#### PROVIDED PASSAGE ####
Points of inflection are points on the graph at which the concavity changes.
For this function, the concavity changes exactly where the sign of the second derivative changes.
#f(x)=x+sin^2x#
#f'(x) = 1+2sinxcosx = 1+sin(2x)#
#f''(x) = 2cos(2x)#.
To investigate the sign of the second derivative, find the points at which the sign might change. (In general these are zeros and discontinuities, but this #f''# has no discontinuities.)
#2cos(2x) = 0#
#2x = pi/2 + pik# #" "# (#k# an integer.)
#x = pi/4 + pi/2k = pi/4+(2pi)/4k# #" "# (#k# an integer.)
To find values of #x# in #[0,2pi]#, substitute values of #k# until we get #x#'s outside the interval. (There are other methods, but this is the one I am choosing here.)
#{:(k,"|",-1,0,1,2,3,4),(x,"|",-pi/4 <0,pi/4,(3pi)/4,(5pi)/4,(7pi)/4,(9pi)/4 > 2pi):}#
Checking the sign of #f''(x) = 2cos(2x)#.on the intervals defined by these endpoints we see that the sign does indeed change at each opportunity.
#{: (bb "Interval", bb"Sign of "f',bb" Concavity"),
([0,pi/4)," " -" ", " "" Down"),
((pi/4, (3pi)/4), " " +, " " " Up"),
(((3pi)/4 ,(5pi)/4), " " -, " "" Down"),
(((5pi)/4 ,(7pi)/4), " " +, " "" Up"),
(((7pi)/4 ,2pi), " " -, " "" Down")
:}#
Therefore, the inflection points are the points on the graph with
#x = pi/4#, #(3pi)/4#, #(5pi)/4#, and #(7pi)/4#
To find the #y# values use #f(x) = x+sin^2x#
####
> _ASSIGNED TASK A_
According to the text on inflection points, what changes on the graph at a point of inflection?
> _ASSIGNED TASK B_
Please list every x value that the text on inflection points gives for the inflection points after "Therefore, the inflection points are the points on the graph with".
#### GIVEN INFORMATION ####
"structure_relaxed_in_r2scan": {"lattice_angstrom": [[-4.176, 8.351, 0.0], [-8.351, -8.351, 0.0], [-1.048, -2.716, 38.473]], "species": ["Mo", "Mo", "Mo", "Mo", "Mo", "Mo", "Mo", "Mo", "B", "B", "B", "B", "B", "B", "B", "B", "Mo", "Mo", "Mo", "Mo", "Mo", "Mo", "Mo", "Mo", "Mo", "Mo", "Mo", "Mo", "Mo", "Mo", "Mo", "Mo", "As", "As", "As", "As", "As", "Ga", "Ga", "Ga", "Ga", "Ga", "Ga", "Sb", "Sb", "Sb", "Sb", "Sb", "Sb", "Ga", "Ga", "Ga", "Ga", "Ga", "Ga", "As", "As", "As", "As", "As", "As", "Ga", "Ga", "Ga", "Ga", "Ga", "Ga", "Sb", "Sb", "Sb", "Sb", "Sb", "Sb", "Ga", "Ga", "Ga", "Ga", "Ga", "Ga", "As", "As", "As", "As", "As", "As", "Ga", "Ga", "Ga", "Ga", "Ga", "Ga", "Sb", "Sb", "Sb", "Sb", "Sb", "Sb", "Ga", "Ga", "Ga", "Ga", "Ga", "Ga", "As", "As", "As", "As", "As", "As", "Ga", "Ga", "Ga", "Ga", "Ga", "Ga", "Sb", "Sb", "Sb", "Sb", "Sb", "Sb", "Ga", "Ga", "Ga", "Ga", "Ga", "As", "Ga", "Ga", "As", "As", "As", "Ga", "Ga", "As", "Mo", "Mo", "Mo", "Mo", "Ga", "Mo", "Mo", "Mo", "Mo", "Mo", "Mo", "Mo", "Mo", "Mo", "Mo", "Mo", "B", "B", "B", "B", "B", "B", "B", "B", "Mo", "Mo", "Mo", "Mo", "Mo", "Mo", "Mo", "Mo", "Mo", "Mo", "Mo", "Mo", "Mo", "Mo", "Mo", "Mo", "B", "B", "B", "B", "B", "B", "B", "B", "Mo", "Mo", "Mo", "Mo", "Mo", "Mo", "Mo", "Mo", "Mo", "Mo", "Mo", "Mo", "Mo", "Mo", "Mo", "Mo", "B", "B", "B", "B", "B", "B", "B", "B", "Mo", "Mo", "Mo", "Mo", "Mo", "Mo", "Mo", "Mo"], "cartesian_positions_angstrom": [[-8.198, 1.421, -17.231], [-0.95, -0.674, -17.175], [-3.002, 3.512, -17.156], [-6.13, -2.76, -17.136], [-8.942, -1.35, -17.093], [-3.673, 0.735, -17.081], [-5.795, 4.902, -17.045], [-6.852, -5.531, -17.022], [-6.838, 2.986, -16.215], [-6.031, 1.208, -16.235], [-9.978, -3.234, -16.228], [-11.285, -0.808, -16.256], [-7.923, -7.441, -16.224], [-4.741, -1.125, -16.204], [-9.174, -4.99, -16.181], [-3.957, -2.948, -16.169], [-7.11, -0.674, -15.355], [-3.911, 5.675, -15.325], [-9.879, 0.759, -15.324], [-1.847, 1.497, -15.274], [-4.949, -4.86, -15.26], [-4.672, 2.793, -15.274], [-2.595, -1.407, -15.199], [-7.81, -3.415, -15.191], [-9.892, -1.677, -14.48], [-4.486, 0.399, -14.456], [-7.764, -5.926, -14.433], [-6.738, 4.501, -14.38], [-7.287, 1.723, -14.41], [-4.203, 8.047, -14.39], [-5.198, -2.3, -14.334], [-2.013, 3.965, -14.29], [-4.369, 4.251, -13.228], [-6.333, -4.259, -13.082], [-2.308, 0.124, -13.053], [-6.391, -0.32, -12.906], [-10.62, 0.344, -12.889], [-6.45, 6.036, -12.204], [-6.074, 2.36, -12.134], [-1.86, 2.493, -12.077], [-10.434, -2.472, -11.99], [-6.325, -2.301, -11.44], [-6.149, -6.114, -11.357], [-4.268, 6.247, -10.454], [-4.038, 2.138, -10.397], [-8.036, 2.143, -10.184], [-4.075, -2.118, -10.194], [-8.534, -2.138, -10.133], [-8.411, -6.22, -10.13], [-4.208, 4.208, -8.762], [-4.159, 0.066, -8.728], [-4.191, 8.27, -8.726], [-8.335, 0.023, -8.644], [-8.301, 4.18, -8.569], [-8.394, -4.176, -8.519], [-10.516, -4.166, -7.261], [-10.457, -0.001, -7.31], [-6.253, -4.175, -7.247], [-6.233, 0.007, -7.299], [-6.217, 4.188, -7.251], [-2.088, 0.001, -7.31], [-2.094, 2.085, -5.913], [-10.446, -2.078, -5.906], [-10.443, 2.074, -5.904], [-6.254, -2.075, -5.903], [-6.255, 2.089, -5.905], [-6.262, 6.281, -5.905], [-8.351, -6.264, -4.326], [-8.351, -2.088, -4.326], [-8.351, 2.088, -4.326], [-4.176, -2.088, -4.326], [-4.176, 2.088, -4.326], [-4.176, 6.264, -4.326], [-8.351, -4.176, -2.748], [-8.351, 0.0, -2.748], [-8.351, 4.176, -2.748], [-4.176, 0.0, -2.748], [-4.176, 4.176, -2.748], [0.0, 0.0, -2.748], [-10.439, -4.176, -1.374], [-10.439, 0.0, -1.374], [-6.264, -4.176, -1.374], [-6.264, 0.0, -1.374], [-6.264, 4.176, -1.374], [-2.088, 0.0, -1.374], [-2.088, 2.088, 0.0], [-10.439, -2.088, 0.0], [-10.439, 2.088, 0.0], [-6.264, -2.088, 0.0], [-6.264, 2.088, 0.0], [-6.264, 6.264, 0.0], [-8.351, -6.264, 1.579], [-8.351, -2.088, 1.579], [-8.351, 2.088, 1.579], [-4.176, -2.088, 1.579], [-4.176, 2.088, 1.579], [-4.176, 6.264, 1.579], [-8.351, -4.176, 3.158], [-8.351, 0.0, 3.158], [-8.351, 4.176, 3.158], [-4.176, 0.0, 3.158], [-4.176, 4.176, 3.158], [0.0, 0.0, 3.158], [-10.439, -4.176, 4.531], [-10.439, 0.0, 4.531], [-6.264, -4.176, 4.531], [-6.264, 0.0, 4.531], [-6.264, 4.176, 4.531], [-2.088, 0.0, 4.531], [-2.133, 2.099, 5.969], [-10.451, -2.099, 5.823], [-10.436, 2.108, 5.866], [-6.213, -2.111, 5.917], [-6.219, 2.068, 5.952], [-6.31, 6.262, 5.918], [-4.161, 6.214, 7.388], [-8.363, 2.025, 7.443], [-8.368, -2.192, 7.355], [-8.325, -6.117, 7.463], [-4.192, -2.09, 7.616], [-4.156, 1.885, 7.716], [-8.333, -8.31, 8.782], [-4.001, 4.179, 9.059], [-8.367, -0.128, 8.926], [-8.275, 4.035, 9.137], [-8.089, -4.085, 9.178], [-10.527, -0.402, 10.06], [-4.697, -1.564, 10.234], [-3.842, 1.048, 10.342], [-10.281, -4.142, 10.587], [-5.829, 5.108, 10.568], [-6.992, 1.852, 10.646], [-6.078, -4.066, 10.7], [-7.186, -1.35, 10.733], [-1.418, 0.431, 10.734], [-7.811, 4.211, 11.949], [-2.833, -1.296, 12.028], [-8.252, -3.349, 12.124], [-5.083, 2.921, 12.092], [-10.097, 0.98, 12.004], [-10.709, -1.906, 12.158], [-5.566, 0.172, 12.203], [-8.838, -6.068, 12.221], [-5.592, -2.341, 12.869], [-4.492, 8.061, 13.016], [-2.452, 3.923, 13.057], [-3.179, 1.176, 13.062], [-7.673, 1.824, 13.053], [-5.251, 5.339, 13.083], [-8.443, -0.921, 13.114], [-6.41, -5.105, 13.118], [-3.424, -2.565, 13.85], [-4.17, -0.789, 13.882], [-6.328, 3.463, 13.93], [-5.494, 1.703, 13.959], [-7.377, -7.003, 13.94], [-9.438, -2.833,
####
> _TASK SOLUTION A_
The concavity.

> _TASK SOLUTION B_
- pi/4
- (3pi)/4
- (5pi)/4
- (7pi)/4